EXERCISE PROMPT:
List every sentence in the text on window managers that contains the plural word "applications", in order of appearance.
====== TEXT BLOCK ======
The object-oriented programming approach was felt to be particularly appropriate for window managers. While the window manager may be object-based, this does not imply that applications using the window manager have also to be written in an object-oriented language.

There was a strong feeling that, at this stage in their development, window managers need to be very flexible. The downloading-of-procedures idea in James Gosling's work was seen as a nice way to achieve this. In this context protection issues were seen to be important. There need to be some limits on loading arbitrary code, especially since the window manager has in some sense the status of an operating system in that it must be reliable and not crash. One idea for achieving protection was through the use of applicative languages which are by their nature side-effect free.

An important aspect of the CMU window manager is that it takes hints rather than demands. For example, if the application program asks that some text be displayed in 10 point Times Roman, and this is not available, then the system will do the best it can to satisfy the requirement. Clearly it is application dependent what the strategy here should be, whether, say, to provide 10 point text in some other font, or the nearest available size in the specified font or something else. Strategies in this sense need to be programmable. Applicative languages again support one way to achieve this - through the use of higher order functions to define the strategy. However, there is no existence proof that such a system could be made to perform well.

The redraw and size change problems were again discussed. At CMU a standard module is provided which handles these problems. Most applications use it. It seems that it is not too difficult a task to write such a general purpose module and also provide hooks so that applications can add new objects. The toolkit approach was thought to be a good paradigm. Tools need to be extensible by the application. Toolkits are also a useful aid to consistency across applications.
====== DATASET EXTRACT ======
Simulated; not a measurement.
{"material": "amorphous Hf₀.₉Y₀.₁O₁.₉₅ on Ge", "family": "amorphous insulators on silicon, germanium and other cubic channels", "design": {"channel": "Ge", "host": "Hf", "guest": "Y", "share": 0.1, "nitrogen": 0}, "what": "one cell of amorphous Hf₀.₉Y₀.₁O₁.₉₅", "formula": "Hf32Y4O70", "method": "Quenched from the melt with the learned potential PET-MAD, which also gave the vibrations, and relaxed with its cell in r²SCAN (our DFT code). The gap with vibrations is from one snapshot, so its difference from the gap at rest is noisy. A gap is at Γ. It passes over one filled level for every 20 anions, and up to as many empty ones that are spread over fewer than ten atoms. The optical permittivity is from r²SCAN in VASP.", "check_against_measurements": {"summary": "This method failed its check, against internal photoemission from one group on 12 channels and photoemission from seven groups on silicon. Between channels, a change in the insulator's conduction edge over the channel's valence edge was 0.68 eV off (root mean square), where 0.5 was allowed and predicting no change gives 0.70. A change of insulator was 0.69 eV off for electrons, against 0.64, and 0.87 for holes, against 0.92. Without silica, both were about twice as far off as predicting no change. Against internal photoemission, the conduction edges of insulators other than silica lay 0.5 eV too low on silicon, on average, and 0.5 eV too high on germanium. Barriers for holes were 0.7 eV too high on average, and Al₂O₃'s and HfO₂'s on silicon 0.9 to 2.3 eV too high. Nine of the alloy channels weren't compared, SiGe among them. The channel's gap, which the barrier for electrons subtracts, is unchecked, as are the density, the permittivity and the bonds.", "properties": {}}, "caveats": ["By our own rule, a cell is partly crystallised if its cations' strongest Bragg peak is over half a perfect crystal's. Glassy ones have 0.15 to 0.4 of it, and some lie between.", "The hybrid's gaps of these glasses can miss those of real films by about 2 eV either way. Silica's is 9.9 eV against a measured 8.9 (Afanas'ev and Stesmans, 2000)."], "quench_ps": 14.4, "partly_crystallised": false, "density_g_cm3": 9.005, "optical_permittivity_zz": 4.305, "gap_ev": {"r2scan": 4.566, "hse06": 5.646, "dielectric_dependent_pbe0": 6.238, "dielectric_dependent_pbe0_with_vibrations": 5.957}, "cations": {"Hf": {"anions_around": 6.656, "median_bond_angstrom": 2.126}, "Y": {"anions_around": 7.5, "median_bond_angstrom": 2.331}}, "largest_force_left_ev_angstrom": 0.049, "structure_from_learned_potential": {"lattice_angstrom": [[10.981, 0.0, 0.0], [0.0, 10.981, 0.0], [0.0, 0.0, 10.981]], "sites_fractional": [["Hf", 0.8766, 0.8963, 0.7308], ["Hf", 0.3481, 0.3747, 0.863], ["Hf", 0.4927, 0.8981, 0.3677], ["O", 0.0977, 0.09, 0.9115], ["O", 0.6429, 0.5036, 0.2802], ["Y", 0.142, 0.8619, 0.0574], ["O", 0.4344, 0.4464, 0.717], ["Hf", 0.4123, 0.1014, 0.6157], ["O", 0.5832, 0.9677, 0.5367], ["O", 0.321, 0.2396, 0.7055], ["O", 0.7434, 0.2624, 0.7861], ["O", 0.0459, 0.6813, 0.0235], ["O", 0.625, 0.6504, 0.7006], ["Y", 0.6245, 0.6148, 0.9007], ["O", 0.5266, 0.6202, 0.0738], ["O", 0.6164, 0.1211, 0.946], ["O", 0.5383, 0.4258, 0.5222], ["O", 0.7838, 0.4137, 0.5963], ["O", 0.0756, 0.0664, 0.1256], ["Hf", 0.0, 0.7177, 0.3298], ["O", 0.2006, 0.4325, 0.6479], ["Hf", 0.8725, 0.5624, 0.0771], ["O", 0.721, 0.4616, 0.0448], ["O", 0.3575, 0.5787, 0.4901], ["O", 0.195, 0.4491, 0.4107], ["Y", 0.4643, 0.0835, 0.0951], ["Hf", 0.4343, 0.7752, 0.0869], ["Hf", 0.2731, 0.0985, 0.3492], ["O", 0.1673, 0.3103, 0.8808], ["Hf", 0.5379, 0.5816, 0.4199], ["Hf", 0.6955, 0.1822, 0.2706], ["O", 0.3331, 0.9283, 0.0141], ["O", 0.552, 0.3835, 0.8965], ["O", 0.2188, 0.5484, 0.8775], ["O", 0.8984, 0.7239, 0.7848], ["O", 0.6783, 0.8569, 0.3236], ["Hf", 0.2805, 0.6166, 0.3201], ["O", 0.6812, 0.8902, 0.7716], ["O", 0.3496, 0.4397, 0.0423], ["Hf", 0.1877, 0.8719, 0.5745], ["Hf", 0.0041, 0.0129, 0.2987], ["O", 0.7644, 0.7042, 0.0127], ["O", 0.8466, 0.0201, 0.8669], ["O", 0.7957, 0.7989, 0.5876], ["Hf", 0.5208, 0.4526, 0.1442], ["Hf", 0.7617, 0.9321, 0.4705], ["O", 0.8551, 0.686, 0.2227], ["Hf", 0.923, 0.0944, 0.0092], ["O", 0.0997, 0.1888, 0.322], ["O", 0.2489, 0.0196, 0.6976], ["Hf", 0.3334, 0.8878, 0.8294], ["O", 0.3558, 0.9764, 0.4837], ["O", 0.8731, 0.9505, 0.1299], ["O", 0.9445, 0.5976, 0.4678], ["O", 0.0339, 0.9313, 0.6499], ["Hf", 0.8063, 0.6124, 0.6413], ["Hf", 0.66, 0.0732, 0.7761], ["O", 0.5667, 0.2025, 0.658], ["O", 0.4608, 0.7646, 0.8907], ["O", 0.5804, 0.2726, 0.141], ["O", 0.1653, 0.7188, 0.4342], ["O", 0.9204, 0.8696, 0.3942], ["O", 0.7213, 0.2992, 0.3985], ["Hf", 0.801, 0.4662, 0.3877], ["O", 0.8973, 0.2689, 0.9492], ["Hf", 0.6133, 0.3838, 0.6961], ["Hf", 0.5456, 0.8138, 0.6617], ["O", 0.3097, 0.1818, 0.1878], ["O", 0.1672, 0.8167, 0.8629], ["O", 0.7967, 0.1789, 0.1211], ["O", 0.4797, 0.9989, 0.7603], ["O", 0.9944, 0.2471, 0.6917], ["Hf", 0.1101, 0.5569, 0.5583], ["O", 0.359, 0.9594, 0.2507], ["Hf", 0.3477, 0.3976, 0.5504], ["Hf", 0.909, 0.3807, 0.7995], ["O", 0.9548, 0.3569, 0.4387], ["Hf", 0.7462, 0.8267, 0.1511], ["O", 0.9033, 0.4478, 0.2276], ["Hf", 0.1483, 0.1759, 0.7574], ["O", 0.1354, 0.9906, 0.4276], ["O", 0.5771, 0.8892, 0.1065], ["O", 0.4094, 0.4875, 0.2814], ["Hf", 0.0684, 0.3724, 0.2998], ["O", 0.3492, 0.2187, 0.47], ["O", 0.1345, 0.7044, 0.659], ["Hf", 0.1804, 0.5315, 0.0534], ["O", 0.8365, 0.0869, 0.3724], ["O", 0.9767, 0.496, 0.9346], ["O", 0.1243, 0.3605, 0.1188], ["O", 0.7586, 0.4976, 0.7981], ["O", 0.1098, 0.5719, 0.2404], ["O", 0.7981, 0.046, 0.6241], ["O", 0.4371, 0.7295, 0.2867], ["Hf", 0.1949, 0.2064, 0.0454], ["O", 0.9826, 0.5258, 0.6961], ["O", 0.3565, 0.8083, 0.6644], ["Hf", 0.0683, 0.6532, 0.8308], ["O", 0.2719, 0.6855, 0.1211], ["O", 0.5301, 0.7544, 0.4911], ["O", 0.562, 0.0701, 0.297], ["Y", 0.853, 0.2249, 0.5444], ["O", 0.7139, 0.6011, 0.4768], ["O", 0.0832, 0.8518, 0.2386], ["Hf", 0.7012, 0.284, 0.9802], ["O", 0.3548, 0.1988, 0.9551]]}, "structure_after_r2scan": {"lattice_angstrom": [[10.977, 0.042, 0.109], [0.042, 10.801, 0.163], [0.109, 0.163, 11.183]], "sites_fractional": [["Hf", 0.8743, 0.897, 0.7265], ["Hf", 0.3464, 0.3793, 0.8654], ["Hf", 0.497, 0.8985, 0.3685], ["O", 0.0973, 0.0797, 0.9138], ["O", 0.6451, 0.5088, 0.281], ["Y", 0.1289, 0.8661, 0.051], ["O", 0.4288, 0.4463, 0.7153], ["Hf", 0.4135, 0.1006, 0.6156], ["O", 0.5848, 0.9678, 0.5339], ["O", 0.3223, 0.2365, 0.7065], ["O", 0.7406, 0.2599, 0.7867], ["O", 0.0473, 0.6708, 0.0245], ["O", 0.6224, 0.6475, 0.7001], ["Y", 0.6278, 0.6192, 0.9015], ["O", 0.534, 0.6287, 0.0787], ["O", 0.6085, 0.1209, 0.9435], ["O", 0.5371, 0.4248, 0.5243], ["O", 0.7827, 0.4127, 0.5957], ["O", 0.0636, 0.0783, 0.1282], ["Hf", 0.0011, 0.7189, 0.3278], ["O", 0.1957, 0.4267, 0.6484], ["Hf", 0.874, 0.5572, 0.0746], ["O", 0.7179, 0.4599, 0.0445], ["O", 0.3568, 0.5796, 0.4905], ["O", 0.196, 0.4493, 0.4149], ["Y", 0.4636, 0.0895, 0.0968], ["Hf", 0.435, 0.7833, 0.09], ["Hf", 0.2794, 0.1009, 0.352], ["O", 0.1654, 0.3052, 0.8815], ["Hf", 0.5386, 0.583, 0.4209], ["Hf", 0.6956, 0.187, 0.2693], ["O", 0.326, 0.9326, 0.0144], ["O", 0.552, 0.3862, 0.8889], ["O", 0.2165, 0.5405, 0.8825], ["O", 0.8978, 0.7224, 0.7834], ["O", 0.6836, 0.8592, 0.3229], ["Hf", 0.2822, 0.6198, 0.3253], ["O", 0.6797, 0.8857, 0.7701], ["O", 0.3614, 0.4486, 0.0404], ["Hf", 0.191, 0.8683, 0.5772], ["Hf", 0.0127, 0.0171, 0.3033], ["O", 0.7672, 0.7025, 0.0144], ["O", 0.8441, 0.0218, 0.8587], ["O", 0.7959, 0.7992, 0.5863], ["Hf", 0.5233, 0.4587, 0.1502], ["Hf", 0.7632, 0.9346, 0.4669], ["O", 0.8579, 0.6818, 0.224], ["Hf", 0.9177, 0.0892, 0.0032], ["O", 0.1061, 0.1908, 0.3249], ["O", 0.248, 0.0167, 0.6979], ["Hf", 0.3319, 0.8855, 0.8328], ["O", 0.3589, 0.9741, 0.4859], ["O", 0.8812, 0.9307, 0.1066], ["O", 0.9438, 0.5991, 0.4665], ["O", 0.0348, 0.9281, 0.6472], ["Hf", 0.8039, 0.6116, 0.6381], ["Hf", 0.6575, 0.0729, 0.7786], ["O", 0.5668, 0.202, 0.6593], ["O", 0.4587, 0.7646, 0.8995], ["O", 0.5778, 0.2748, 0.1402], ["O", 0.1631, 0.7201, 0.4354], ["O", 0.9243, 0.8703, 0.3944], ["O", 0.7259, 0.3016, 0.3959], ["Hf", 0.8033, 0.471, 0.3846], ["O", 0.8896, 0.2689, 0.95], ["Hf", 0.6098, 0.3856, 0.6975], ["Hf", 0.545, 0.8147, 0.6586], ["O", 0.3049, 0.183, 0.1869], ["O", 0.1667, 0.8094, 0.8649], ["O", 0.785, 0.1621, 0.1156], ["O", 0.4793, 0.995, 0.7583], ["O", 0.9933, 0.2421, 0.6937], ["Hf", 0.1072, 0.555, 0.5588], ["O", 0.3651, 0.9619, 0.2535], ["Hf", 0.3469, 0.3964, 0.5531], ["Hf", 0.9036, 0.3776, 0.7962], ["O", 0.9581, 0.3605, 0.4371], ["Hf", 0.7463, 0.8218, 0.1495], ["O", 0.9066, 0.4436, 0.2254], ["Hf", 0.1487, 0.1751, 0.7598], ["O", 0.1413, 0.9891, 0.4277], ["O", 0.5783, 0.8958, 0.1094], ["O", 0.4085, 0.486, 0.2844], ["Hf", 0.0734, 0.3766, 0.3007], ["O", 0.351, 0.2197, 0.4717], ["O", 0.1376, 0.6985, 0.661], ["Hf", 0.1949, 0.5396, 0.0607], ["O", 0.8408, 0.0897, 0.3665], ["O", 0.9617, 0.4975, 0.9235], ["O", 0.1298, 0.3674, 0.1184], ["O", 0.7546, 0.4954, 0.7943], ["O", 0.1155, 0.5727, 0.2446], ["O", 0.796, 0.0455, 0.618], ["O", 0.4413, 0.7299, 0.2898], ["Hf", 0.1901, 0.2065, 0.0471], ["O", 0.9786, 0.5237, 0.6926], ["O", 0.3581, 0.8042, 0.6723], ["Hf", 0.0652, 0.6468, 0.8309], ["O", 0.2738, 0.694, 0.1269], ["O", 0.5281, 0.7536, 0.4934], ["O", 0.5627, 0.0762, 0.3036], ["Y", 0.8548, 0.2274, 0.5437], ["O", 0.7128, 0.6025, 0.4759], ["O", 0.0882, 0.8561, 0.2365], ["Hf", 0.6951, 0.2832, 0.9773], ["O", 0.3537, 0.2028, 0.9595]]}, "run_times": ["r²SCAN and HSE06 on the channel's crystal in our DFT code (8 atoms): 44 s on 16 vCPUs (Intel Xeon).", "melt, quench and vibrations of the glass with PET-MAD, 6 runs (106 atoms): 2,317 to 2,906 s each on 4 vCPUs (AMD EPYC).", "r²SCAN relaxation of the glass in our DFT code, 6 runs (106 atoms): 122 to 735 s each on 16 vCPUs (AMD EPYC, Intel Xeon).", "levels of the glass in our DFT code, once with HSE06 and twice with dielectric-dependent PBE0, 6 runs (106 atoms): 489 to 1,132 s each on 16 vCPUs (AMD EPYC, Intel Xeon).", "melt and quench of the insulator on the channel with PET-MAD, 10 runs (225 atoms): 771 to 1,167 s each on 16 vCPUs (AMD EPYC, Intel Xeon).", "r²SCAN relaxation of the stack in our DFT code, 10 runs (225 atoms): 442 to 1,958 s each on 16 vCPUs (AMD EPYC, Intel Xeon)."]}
======
REPLY:
- While the window manager may be object-based, this does not imply that applications using the window manager have also to be written in an object-oriented language.
- Most applications use it.
- It seems that it is not too difficult a task to write such a general purpose module and also provide hooks so that applications can add new objects.
- Toolkits are also a useful aid to consistency across applications.